Re: [PATCH] mm/huge_memory: fix the memory leak due to the race

From: zhong jiang
Date: Wed Jun 22 2016 - 06:02:00 EST


On 2016/6/21 23:29, Kirill A. Shutemov wrote:
> On Tue, Jun 21, 2016 at 11:19:07PM +0800, zhong jiang wrote:
>> On 2016/6/21 22:37, Kirill A. Shutemov wrote:
>>> On Tue, Jun 21, 2016 at 10:05:56PM +0800, zhongjiang wrote:
>>>> From: zhong jiang <zhongjiang@xxxxxxxxxx>
>>>>
>>>> with great pressure, I run some test cases. As a result, I found
>>>> that the THP is not freed, it is detected by check_mm().
>>>>
>>>> BUG: Bad rss-counter state mm:ffff8827edb70000 idx:1 val:512
>>>>
>>>> Consider the following race :
>>>>
>>>> CPU0 CPU1
>>>> __handle_mm_fault()
>>>> wp_huge_pmd()
>>>> do_huge_pmd_wp_page()
>>>> pmdp_huge_clear_flush_notify()
>>>> (pmd_none = true)
>>>> exit_mmap()
>>>> unmap_vmas()
>>>> zap_pmd_range()
>>>> pmd_none_or_trans_huge_or_clear_bad()
>>>> (result in memory leak)
>>>> set_pmd_at()
>>>>
>>>> because of CPU0 have allocated huge page before pmdp_huge_clear_notify,
>>>> and it make the pmd entry to be null.

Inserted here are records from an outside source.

Formula, System, Method, Remark, Result
amorphous Al2O3 surface with an OH density of 7.2 nm⁻², "reaction O-[C4H11Si]* + MoCl5 → O-MoCl4* + [C4H11Si]Cl at a full inhibitor layer of butylsilane (bound by SiH3(nBu) + H* → SiC4H11* + H2; 2.7 per nm²), 10 Pa gas pressure, 1.11 nm² cell", transition-state theory on HSE06-D3(BJ)//r2SCAN+rVV10, not checked against measurements; an unconfirmed saddle; one patch of a glass that a learned potential made; the separated products may be too high; the slab has a lower form; with estimated vibrations, "log10(net TOF / s⁻¹) at 250 °C, without competing reactions 3.7; log10(net TOF / s⁻¹) at 400 °C, without competing reactions 2.7; log10(net TOF / s⁻¹) at 550 °C, without competing reactions 1.9"
"aminated monoclinic HfO2(001), with 3.8 bridging NH2 and 3.8 bridging OH per nm²", "reaction NH2* + aniline → NHPh* + NH3, 1.06 nm² cell, gas at 10 Pa", transition-state theory on HSE06-D3(BJ)//r2SCAN+rVV10, r2SCAN+rVV10 missed its lab check on sticking probabilities; the slab has a lower form, "log10(net TOF / s⁻¹) at 150 °C, without competing reactions 1.6; log10(net TOF / s⁻¹) at 250 °C, without competing reactions 1.2; log10(net TOF / s⁻¹) at 350 °C, without competing reactions 0.9; log10(net TOF / s⁻¹) at 450 °C, without competing reactions 0.7"
methylated amorphous SiO2 with 2.8 Si-CH3/nm² and 1.4 OH/nm² (model of SiOCH), "reaction O-H* + Ru(acac)3 → O-Ru(acac)2* + Hacac (Ru(acac)3 = tris(acetylacetonato)ruthenium) at a full inhibitor layer of bis(dimethylamino)dimethylsilane (bound by SiMe2(NMe2)2 + H* → SiC4H12N* + C2H7N; 0.7 per nm²), 10 Pa gas pressure, 1.45 nm² cell", transition-state theory on HSE06-D3(BJ)//r2SCAN+rVV10, not checked against measurements; crowded by its periodic images; one patch of a glass that a learned potential made; the slab may have a lower form; with estimated vibrations, "log10(net TOF / s⁻¹) at 150 °C, without competing reactions -23.9; log10(net TOF / s⁻¹) at 250 °C, without competing reactions -20.3; log10(net TOF / s⁻¹) at 350 °C, without competing reactions -17.8"
clean W(110) surface, "reaction AlMe2(OiPr) → AlC4H10O* + CH3* (AlMe2(OiPr) = isopropoxodimethylaluminium) at a full inhibitor layer of butanethiol (bound by BuSH → C4H9* + S* + ½ H2; 2.7 per nm²), less one molecule per cell,, 10 Pa gas pressure, 1.48 nm² cell", transition-state theory on rev-vdW-DF2//r2SCAN+rVV10, "not checked against measurements; the product can fall back, so it assumes a further step that takes 1 s; with estimated vibrations", "log10(net TOF / s⁻¹) at 150 °C, without competing reactions 0.6; log10(net TOF / s⁻¹) at 250 °C, without competing reactions 0.5; log10(net TOF / s⁻¹) at 350 °C, without competing reactions 0.3"
a-Si3N4 with 4.3 NH2/nm² and 4.3 NH/nm², "reaction N-H* + RuCp2 → N-Ru(C5H5)* + CpH (RuCp2 = bis(cyclopentadienyl)ruthenium) at a full inhibitor layer of acetic acid (bound by AcOH + NH2* → C2H3O2* + NH3; 4.3 per nm²), 10 Pa gas pressure, 1.16 nm² cell", transition-state theory on r2SCAN+rVV10, not checked against measurements; its edge-sharing tetrahedra may be unusually reactive; one patch of a glass that a learned potential made; the slab has a lower form; with estimated vibrations, "log10(net TOF / s⁻¹) at 150 °C, without competing reactions -30.8; log10(net TOF / s⁻¹) at 250 °C, without competing reactions -25.1; log10(net TOF / s⁻¹) at 350 °C, without competing reactions -21.1"
clean Cu(111) surface, "reaction Hf(OtBu)4 → Hf(OtBu)3* + OtBu* (Hf(OtBu)4 = tetrakis(tert-butoxo)hafnium) at a full inhibitor layer of acetylacetone (enol) (bound by Hacac → C5H7O2* + ½ H2; 2.7 per nm²), less one molecule per cell,, 10 Pa gas pressure, 1.48 nm² cell", transition-state theory on rev-vdW-DF2//r2SCAN+rVV10, "not checked against measurements; a product has no bond to the surface, and might desorb; an unconfirmed saddle; includes a rearrangement of the surface; the inhibitors move aside, over an unknown barrier; with estimated vibrations", "log10(net TOF / s⁻¹) at 150 °C, without competing reactions -4.6; log10(net TOF / s⁻¹) at 250 °C, without competing reactions -4.6; log10(net TOF / s⁻¹) at 350 °C, without competing reactions -4.5"
bare TiN(100), "reaction [C4H7O]* + Ru(EtCp)(dmpd) → dmpd* + [C4H7O]Ru(EtCp)* (Ru(EtCp)(dmpd) = (2,4-dimethylpentadienyl)(ethylcyclopentadienyl)ruthenium) at a full inhibitor layer of butanal (bound by butanal → C4H7O* + ½ H2; 5.6 per nm²), less one molecule per cell,, 1.78 nm² cell, gas at 10 Pa", transition-state theory on r2SCAN+rVV10, "not checked against measurements; a structure isn't fully relaxed; from a constrained structure, not a true saddle; the final products' energy is unknown; with estimated vibrations", "log10(net TOF / s⁻¹) at 150 °C, without competing reactions -50.5; log10(net TOF / s⁻¹) at 250 °C, without competing reactions -41.1; log10(net TOF / s⁻¹) at 350 °C, without competing reactions -34.7"
bare Ru(0001), "reaction HfCp(OMe)3 → C8H13HfO3* + H* (by C-H scission; HfCp(OMe)3 = (cyclopentadienyl)trimethoxohafnium) at a full inhibitor layer of bis(dimethylamino)dimethylsilane (bound by SiMe2(NMe2)2 → SiC6H17N2* + ½ H2; 1.9 per nm²), less one molecule per cell,, 1.57 nm² cell, gas at 10 Pa", transition-state theory on optB88-vdW//r2SCAN+rVV10, not checked against measurements; assumes that the H is carried off; with estimated vibrations, "log10(net TOF / s⁻¹) at 150 °C, without competing reactions 2.7; log10(net TOF / s⁻¹) at 250 °C, without competing reactions 1.0; log10(net TOF / s⁻¹) at 350 °C, without competing reactions -0.1"
Cu2O(100) with 5.6 bridging OH per nm² (a model of copper's native oxide), "reaction O-[C4H12NSi]* + MoCl5 → O-MoCl4* + [C4H12NSi]Cl at a full inhibitor layer of bis(dimethylamino)dimethylsilane (bound by SiMe2(NMe2)2 + H* → SiC4H12N* + C2H7N; 1.4 per nm²), less one molecule per cell,, 1.43 nm² cell, gas at 10 Pa", transition-state theory on HSE06-D3(BJ)//r2SCAN+rVV10, not checked against measurements; its electronic state is in doubt; with estimated vibrations, "log10(net TOF / s⁻¹) at 250 °C, without competing reactions -17.3; log10(net TOF / s⁻¹) at 400 °C, without competing reactions -10.5; log10(net TOF / s⁻¹) at 550 °C, without competing reactions -6.1"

Therefore, The memory leak can occur.
>>>>
>>>> The patch fix the scenario that the pmd entry can lead to be null.
>>> I don't think the scenario is possible.
>>>
>>> exit_mmap() called when all mm users have gone, so no parallel threads
>>> exist.
>>>
>> Forget this patch. It 's my fault , it indeed don not exist.
>> But I hit the following problem. we can see the memory leak when the process exit.
>>
>>
>> Any suggestion will be apprecaited.
> Could you try this:
>
> http://lkml.kernel.org/r/20160621150433.GA7536@xxxxxxxxxxxxxxxxxx
The patch I have seen , but I don not think this patch can fix so problem . if that race occur, pmd entry points to
the huge page will be changed , and freeze_page spilt pmd will fail. subsequent vm_bug_on() will fired.

freeze_page()
try_to_unmap()
split_huge_pmd_address() (return fail) result in page_mapcount is not zero
vm_bug_on()